- _TASK ITEM_: Exactly the lines starting at the line containing "RhSeBr (space group" and ending at the line containing "Within r²SCAN+rVV10, P" are to be written out from the listing below, both included.

- _AVAILABLE DATA_:
══════
Simulation summary

We ran SCAN+rVV10 on TiMo2Se3Te3 in No. 8 (remark: doubtful: it includes the strain energy of another functional's geometry) and found that its energy of formation is -0.6 eV/atom. We ran r2SCAN meta-GGA on a neutral Sn vacancy in Cd2SnO4 in Pbam (28-atom cell) and found that its net spin moment of the cell is 4 μB and its largest spin moment on one atom is 0.840 μB. When Co2PbF6 in No. 162 is calculated with HSE06 hybrid DFT, the calculated gap between filled and empty levels is 4.718 eV and the largest spin moment on one atom is 2.771 μB. When a neutral oxygen vacancy (V_O) (next to 1 Mo) in MoLa3O6 in No. 148 (40-atom cell, from the pure elements) is calculated with r2SCAN meta-GGA (remark: not the ground state), the defect formation energy is 6.2 eV. When neutral niobium on the tantalum site (Nb_Ta) (site 4 of 4) in Nb5Ta8 in No. 2 (26-atom cell) is calculated with AM05, the density of states within about 0.4 eV of the Fermi level is 1.317 states/eV per atom. We ran DFT (PBEsol) on Hg2Ca3As3P in No. 8 and found that its energy of formation is -0.7 eV/atom. We ran MEAM (force field) on the (100) surface of Cu7Ni3 in No. 12 (12.4 Å film) and found that its surface energy is 1.6 J/m2. We ran PBEsol+DMFT on an yttrium atom occupying a chromium lattice site (Y_Cr) in GaCr2C MAX phase (1 in 16) and found that its largest lasting moment of a d shell in the paramagnet is 0.817 μB and its largest instantaneous moment of a d shell is 2.124 μB. We ran DD-r²SCANH on a germanium atom occupying an oxygen lattice site (Ge_O) (next to 2 V) in cubic V2HfO7 in No. 205 (1 in 28) (remark: doubtful: differences from other cells or methods may come from unequal k-meshes, smearings or other settings) and found that its largest spin moment on one atom is 0.556 μB. When a tungsten atom occupying a zirconium lattice site (W_Zr) in SnPt6Zr in No. 123 (1 in 4) is calculated with HSE06 hybrid DFT, the substitution energy is 4.5 eV. When the (100) surface of Ni2Pt3Co3 in No. 71 (5.4 Å film) is calculated with HSE06 hybrid DFT, the work function is 4.5 eV. We ran HSE06 hybrid DFT on a neutral zinc vacancy (V_Zn) (site 1 of 2) in Zn2Rh4TiGe in No. 123 (32-atom cell, from the pure elements) (remark: doubtful: it includes the strain energy of another functional's geometry) and found that its defect formation energy is 0.9 eV. When InLu3O6 in No. 148 is calculated with DFT (PBEsol), the mean electron mass is 0.38 m_e. We ran AM05 on Sc6YSe7S in No. 115 (middle pair) (remark: doubtful: it includes the strain energy of another functional's geometry) and found that its interaction energy of the pair (negative for attraction) is 0.252 eV. When neutral phosphorus on the gallium site (P_Ga) (site 2 of 4) in AlGa4P3Sb2 in No. 8 (30-atom cell) is calculated with HISS+SOC (remark: doubtful: the step to a band edge, which was taken from another method's bands, may not hold here), the calculated widest gap near the Fermi level is 1.139 eV and the calculated gap between filled and empty levels is 1.139 eV. When Nb2Sr3O8 in No. 166 is calculated with r2SCAN meta-GGA, the hole mass (harmonic mean over directions) is 2.236 m_e. We ran DD-RSH-CAM on a neutral manganese vacancy (V_Mn) in MnNa2GeO4 in No. 7 (32-atom cell) (remark: doubtful) and found that its calculated widest gap near the Fermi level is 4.851 eV. When the (001) surface of Al6CuNi2Rh3 in No. 12 (6.2 Å film) is calculated with MACE-MPA-0 (machine-learned potential), the surface energy is 1.6 J/m2. We ran HSE06 hybrid DFT on Cd substituting for In (site 1 of 5) in In7GaAs7Sb in Cm (1 in 14) and found that its calculated gap between filled and empty levels is 0.000 eV. When the (11-20) surface of CuPd2Mg6 in No. 164 (4.6 Å film) is calculated with optB88-vdW, the density of states within about 0.2 eV of the Fermi level is 0.513 states/eV per atom. We ran MACE-MPA-0 (machine-learned potential) on Sn2Ca2TeSeO12 in No. 5 and found that its transverse speed of sound in a polycrystal is 3.124 km/s and its elastic Debye temperature is 434.5 K. We ran DFT-LDA on the (110) surface of ScPd2Pb in Fm-3m (4.7 Å film) and found that its density of states within about 0.2 eV of the Fermi level is 0.645 states/eV per atom. We ran DFT (PBEsol) on SrPb2Se3 in Immm and found that its transverse speed of sound in a polycrystal is 1.964 km/s and its elastic Debye temperature is 211.9 K. When AlCuAgMn in No. 216 is calculated with r2SCAN meta-GGA (remark: doubtful), the density of states within about 0.4 eV of the Fermi level is 0.278 states/eV per atom and the spin polarisation near the Fermi level is -22.22 %.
Within r2SCAN, Cs2NiFe(CN)6 (space group Fm-3m) is found to have a calculated direct band gap of 3.06 eV.
Within r2SCAN, InMgY (space group P63/mmc, no. 194) is found to have an Y 4d PDOS per atom integrated over occupied states of 2.2, a DOS-weighted average of E − E_F over occupied Y 4d states of -1.46 eV, an In 5s PDOS per atom integrated over occupied states of 1.3, a DOS-weighted average of E − E_F over occupied In 5s states of -5.68 eV, an In 5p PDOS per atom integrated over occupied states of 3.1 and a DOS-weighted average of E − E_F over occupied In 5p states of -1.69 eV.
SnCo2Zr2 (space group Cmmm, no. 65) was studied in r2SCAN, where its Sn 5p PDOS per atom integrated over occupied states equals 3.0 and its DOS-weighted average of E − E_F over occupied Sn 5p states equals -3.00 eV.
Cd4Mg2Sr (space group I4/mmm, no. 139) was studied in r2SCAN, where its Cd–Cd nearest-neighbor distance equals 2.89 Å, its Mg–Mg nearest-neighbor distance equals 2.94 Å and its distance between the nearest strontium and cadmium atoms equals 3.29 Å.
Within r2SCAN, AuGaO2 (space group R-3m) is found to have a magnitude of C_Q(O) of 2.67 MHz and a highest O NQR frequency of 0.800 MHz.
Within r2SCAN, Zr2Sc3Sb3 (space group P63/mcm, no. 193) is found to have an interband contribution to ε_2 at 0.5 eV of 39, an interband contribution to ε_2 at 0.75 eV of 29, an interband contribution to ε_2 at 1 eV of 33, an interband contribution to ε_2 at 1.25 eV of 27, an interband contribution to ε_2 at 1.5 eV of 16 and an interband contribution to ε_2 at 2 eV of 13.
BaSiB2Se6 (space group P1, no. 1) was studied in r2SCAN, where its ΔH_f equals -0.77 eV/atom.
Within r2SCAN, CaTlF5 (space group C2/c, no. 15) is found to have an EFG V_zz (Tl) of -24.0 ×10²¹ V/m², an EFG asymmetry parameter η at the Tl site of 0.63, an EFG V_zz (Ca) of 3.44 ×10²¹ V/m², an EFG asymmetry parameter η at the Ca site of 0.97, a magnitude of C_Q(Ca) of 3.39 MHz and a highest Ca NQR frequency of 0.654 MHz.
RhSeBr (space group P21/m, no. 11) was studied in r²SCAN+rVV10, where its valence band DOS mass equals 2.9 m_e, its effective density of states in the valence band at room temperature equals 1.2e+20 per cm³ and its VB1–VB2 splitting equals 0.47 eV.
Within r2SCAN, InZr5S8 (space group Cm) is found to have a Fermi-level density of states of 0.51 per eV per atom.
SnInPt2Sr (space group P21/m, no. 11) was studied in r2SCAN, where its magnitude of C_Q(In) equals 125 MHz, its highest In NQR frequency equals 20.4 MHz, its EFG V_zz (Sn) equals -7.82 ×10²¹ V/m² and its EFG asymmetry parameter η at the Sn site equals 0.67.
LuAuSn (space group F-43m) was studied in r2SCAN, where its ΔH_f equals -0.88 eV/atom.
GaCu2AgTe4 (space group I-42m, no. 121) was studied in r²SCAN+rVV10, where its abs. cross section per particle volume (small sphere in water, 400–700 nm) equals 9.1 μm²/μm³ and its abs. cross section per particle volume (small sphere in water, 700–1350 nm) equals 27 μm²/μm³.
RbAgThCl6 (space group P-31c) was studied in r²SCAN+rVV10, where its average partial charge on rubidium by Bader partitioning equals 0.89 e, its average partial charge on silver by Bader partitioning equals 0.63 e, its average partial charge on thorium by Bader partitioning equals 2.63 e and its average partial charge on chlorine by Bader partitioning equals -0.69 e.
Within r²SCAN+rVV10, P (space group P2/m, no. 10) is found to have an average partial charge on phosphorus by Bader partitioning of 0.00 e.
Within r2SCAN, SnGaF5 (space group C2/c, no. 15) is found to have a calculated min. direct gap (incl. SOC) of 4.21 eV.
ordered CdTe0.75S0.25 (space group Pmm2, no. 25) was studied in HSE06, where its calculated direct band gap equals 1.35 eV, its calculated E_g^SOC equals 1.14 eV and its calculated min. direct gap (incl. SOC) equals 1.14 eV.
Within r2SCAN, D023 Al3Hf is found to have an unscreened intraband plasma energy of 4.67 eV, a minimum unscreened plasma energy over polarizations of 3.67 eV, a lowest plasmon energy ħω_pl of 16.71 eV, a solar energy absorption of an opaque layer of 41 %, a VLT (10 nm film) of 15 % and a spectral extent of optical hyperbolicity of 0.00 eV.
In2AuLa (space group Cmcm, no. 63) was studied in r2SCAN, where its avg. Bader vol. (La) equals 23.8 Å^3, its avg. Bader vol. (Au) equals 27.3 Å^3 and its avg. Bader vol. (In) equals 23.9 Å^3.
Within r²SCAN+rVV10, CeTl9Te6 (space group I4/m, no. 87) is found to have a distance between the nearest cerium and tellurium atoms of 3.18 Å and a distance between the nearest thallium and tellurium atoms of 3.22 Å.
Within r2SCAN, Ba2UO10P2 (space group C2/m, no. 12) is found to have an EFG V_zz (P) of -3.08 ×10²¹ V/m² and an EFG asymmetry parameter η at the P site of 0.83.
HfCe3Tl3S8 (space group R-3m, no. 166) was studied in r²SCAN+rVV10, where its ΔH_f equals -1.68 eV/atom.
Ga6La2Sr (space group P6/mmm, no. 191) was studied in r2SCAN, where its interband contribution to ε_2 at 3 eV equals 15 and its interband contribution to ε_2 at 5 eV equals 8.7.
Within r²SCAN+U, Ti13O22 (space group P-1, no. 2) is found to have an electron effective mass along an axis tilted 18 degrees from [111] of 28 m_e, an effective mass of electrons (18° from the normal to the a–c plane) of 34 m_e and an electron effective mass along an axis tilted 13 degrees from [10−1] of 47 m_e.
Within r²SCAN+rVV10, SrPbGeS4 (space group P21/m) is found to have an EFG V_zz (Ge) of 2.29 ×10²¹ V/m², an EFG asymmetry parameter η at the Ge site of 0.46, a magnitude of C_Q(Ge) of 10.9 MHz and a highest Ge NQR frequency of 1.78 MHz.
ZnAgLa (space group Imm2, no. 44) was studied in r2SCAN, where its elastic shear modulus equals 17.2 GPa, its E equals 47.1 GPa, its Poisson's ratio ν equals 0.37, its theoretical density equals 7.42 g/cc, its bulk modulus equals 59.4 GPa and its universal elastic anisotropy (A_U) equals 0.46.
Within r2SCAN, Sc2RaSi3O10 (space group P21/m, no. 11) is found to have a distance between the nearest silicon and oxygen atoms of 1.60 Å, a distance between the nearest scandium and oxygen atoms of 2.04 Å and a distance between the nearest radium and oxygen atoms of 2.77 Å.
SnBi12O20 (space group I23, no. 197) was studied in r2SCAN, where its ratio of bulk to shear moduli (K/G) equals 1.78, its v_l equals 3.41 km s⁻¹, its transverse wave speed c_T equals 1.93 km s⁻¹, its average sound velocity equals 2.15 km s⁻¹, its Debye temperature θ_D equals 252 K and its κ_min equals 0.63 W/mK.
Within r²SCAN + spin-orbit coupling, ordered Cd0.5Zn0.5Te (space group P3m1, no. 156) is found to have a r2SCAN gap with SOC of 1.01 eV.
WTaAgO6 (space group R3, no. 146) was studied in r2SCAN, where its ratio of bulk to shear moduli (K/G) equals 5.25, its v_l equals 4.64 km s⁻¹, its transverse wave speed c_T equals 1.81 km s⁻¹, its average sound velocity equals 2.05 km s⁻¹, its Debye temperature θ_D equals 260 K and its κ_min equals 0.84 W/mK.
CH6O8P2Pu (space group P21/c, no. 14) was studied in r²SCAN+rVV10, where its V/N equals 9.7 Å³ per atom. Measurements on CH6O8P2Pu (P21/c) find a volume of 9.93 Å³/atom (100 K, diffraction).
Within r²SCAN+U, quadruple perovskite Fe4Cu3HoO12 (remark: 4f levels left out) is found to have a distance to the convex hull of 51 meV/atom, a theoretical density of 6.42 g/cc and a net magnetic moment excluding 4f moments of 0.00 μB per formula unit.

Simulation summary

cubic LiCoGa2 [Fm-3m] by LDA -> bulk modulus 130 GPa
orthorhombic Pt2GeSi [Pmn2_1] by MACE-MPA-0 (machine-learned potential) -> bulk modulus 171 GPa
tetragonal NbTaC2 [P4/mmm] by PW91 -> bulk modulus 316 GPa
orthorhombic Sr2ZrTiO6 [Amm2], initial space group Amm2 by rigid-ion Morse (force field) (remark: doubtful) -> bulk modulus 175 GPa
orthorhombic Sr2HfTiO6 [Amm2] by PBEsol -> bulk modulus 152 GPa
rock salt ZrN by revPBE -> bulk modulus 242 GPa; vs measured: bulk modulus 248 GPa
cubic Lu2HgS4 [Fd-3m] by PBE -> bulk modulus 64 GPa
3R graphite (C), starting from R-3m structure 2 by rev-vdW-DF2 -> bulk modulus 159 GPa; vs measured: C (diamond, Fd-3m): bulk modulus 442 GPa
monoclinic CaCdSi2O6 [C2/c] by PBEsol -> bulk modulus 96 GPa
orthorhombic Ni2GeSi [Pmn2_1] by SevenNet-l3i5 (machine-learned potential) -> bulk modulus 158 GPa
rhombohedral MgCdSn2O6 [R3] by PET-MAD-S 1.6 (machine-learned potential) -> bulk modulus 152 GPa
monoclinic SnGe2Si3N8 [C2] by PBEsol -> bulk modulus 211 GPa
tetragonal AlGaP2 [P-4m2] by PBE -> bulk modulus 80 GPa
rhombohedral BaSrNI [R3m] by SevenNet-l3i5 (machine-learned potential) -> bulk modulus 36 GPa
monoclinic Cd8S3Se5 [P2/m] by PET-OMAD-S (machine-learned potential) -> bulk modulus 73 GPa
body-centered cubic Mo by PBE -> bulk modulus 257 GPa; vs measured: bulk modulus 272 GPa (body-centred cubic, XRD in diamond-anvil cell)
orthorhombic Al4PAs2Sb [Pmm2] by PET-OMat-S (machine-learned potential) -> bulk modulus 65 GPa
tetragonal Pt8In2Sb [P4/mmm] by PET-OMAD-S (machine-learned potential) -> bulk modulus 194 GPa
Pd3Ni3Zn2N2 [P4mm] by MACE-MPA-0 (machine-learned potential) -> bulk modulus 171 GPa
trigonal In4Ga2P3Sb3 [P3m1] by PET-MAD-S 1.6 (machine-learned potential) -> bulk modulus 52 GPa
MgCdSnGeO6 [R3] by SevenNet-l3i5 (machine-learned potential) -> bulk modulus 135 GPa
cubic Sr3ZnO4 [Pm-3m] by PBEsol -> bulk modulus 101 GPa
cubic W6NiZn [Pm-3] by PET-OMat-S (machine-learned potential) -> bulk modulus 252 GPa
Mg2HgZnTe4 [Cm] by PET-OMat-S (machine-learned potential) -> bulk modulus 35 GPa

Calculated properties

PBEsol on r2SCAN+rVV10 geometries run on slab model of the orthorhombic Pca21 HfO2 (100) surface (free-standing, 8 cation layers), polar axis c, with 2 H2O taken up on each face per 25 Å² cell (remark: not checked against measurements) finished: excess energy over the bulk monoclinic (P21/c) polymorph and free H2O molecules at 0 K = 25.5 meV per cation, total energy of the corresponding bulk phase relative to the bulk m-phase (P21/c) = 60.0 meV per cation
one-shot HSE06 on r2SCAN+rVV10 orbitals and geometries run on vacuum-separated ZrO2 (101) slab containing 5 cation planes and constructed from the tetragonal structure (space group P42/nmc), indexed on a 3.6 × 3.6 × 5.2 Å cell, with 5 H2O taken up on each face per 45 Å² cell (remark: not checked against measurements) finished: excess energy over the bulk monoclinic (P21/c) polymorph and free H2O molecules at 0 K = -5.9 meV per cation, total energy of the corresponding bulk phase relative to the bulk m-phase (P21/c) = 96.6 meV per cation
one-shot HSE06 on r2SCAN+rVV10 orbitals and geometries run on vacuum-separated Hf0.5Zr0.5O2 (101) slab containing 5 cation planes and constructed from the tetragonal structure (space group P42/nmc), indexed on a 3.6 × 3.6 × 5.2 Å cell, Hf and Zr in alternate planes, with 2 H2O taken up on each face per 45 Å² cell (remark: not checked against measurements; it may have no barrier to the lower form; only metastable) finished: excess energy over the bulk monoclinic (P21/c) polymorph and free H2O molecules at 0 K = 207.6 meV per cation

Simulation summary

Q: What does vdW-DF2 give for delafossite CoPdO$_{2}$ in R-3m, #166 (+2.4% equibiaxial strain in (0001))?
A: The lowest zone-center optical phonon frequency (negative if imaginary) is 145.8 cm^-1.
══════
- _RESPONSE BOX_:
RhSeBr (space group P21/m, no. 11) was studied in r²SCAN+rVV10, where its valence band DOS mass equals 2.9 m_e, its effective density of states in the valence band at room temperature equals 1.2e+20 per cm³ and its VB1–VB2 splitting equals 0.47 eV.
Within r2SCAN, InZr5S8 (space group Cm) is found to have a Fermi-level density of states of 0.51 per eV per atom.
SnInPt2Sr (space group P21/m, no. 11) was studied in r2SCAN, where its magnitude of C_Q(In) equals 125 MHz, its highest In NQR frequency equals 20.4 MHz, its EFG V_zz (Sn) equals -7.82 ×10²¹ V/m² and its EFG asymmetry parameter η at the Sn site equals 0.67.
LuAuSn (space group F-43m) was studied in r2SCAN, where its ΔH_f equals -0.88 eV/atom.
GaCu2AgTe4 (space group I-42m, no. 121) was studied in r²SCAN+rVV10, where its abs. cross section per particle volume (small sphere in water, 400–700 nm) equals 9.1 μm²/μm³ and its abs. cross section per particle volume (small sphere in water, 700–1350 nm) equals 27 μm²/μm³.
RbAgThCl6 (space group P-31c) was studied in r²SCAN+rVV10, where its average partial charge on rubidium by Bader partitioning equals 0.89 e, its average partial charge on silver by Bader partitioning equals 0.63 e, its average partial charge on thorium by Bader partitioning equals 2.63 e and its average partial charge on chlorine by Bader partitioning equals -0.69 e.
Within r²SCAN+rVV10, P (space group P2/m, no. 10) is found to have an average partial charge on phosphorus by Bader partitioning of 0.00 e.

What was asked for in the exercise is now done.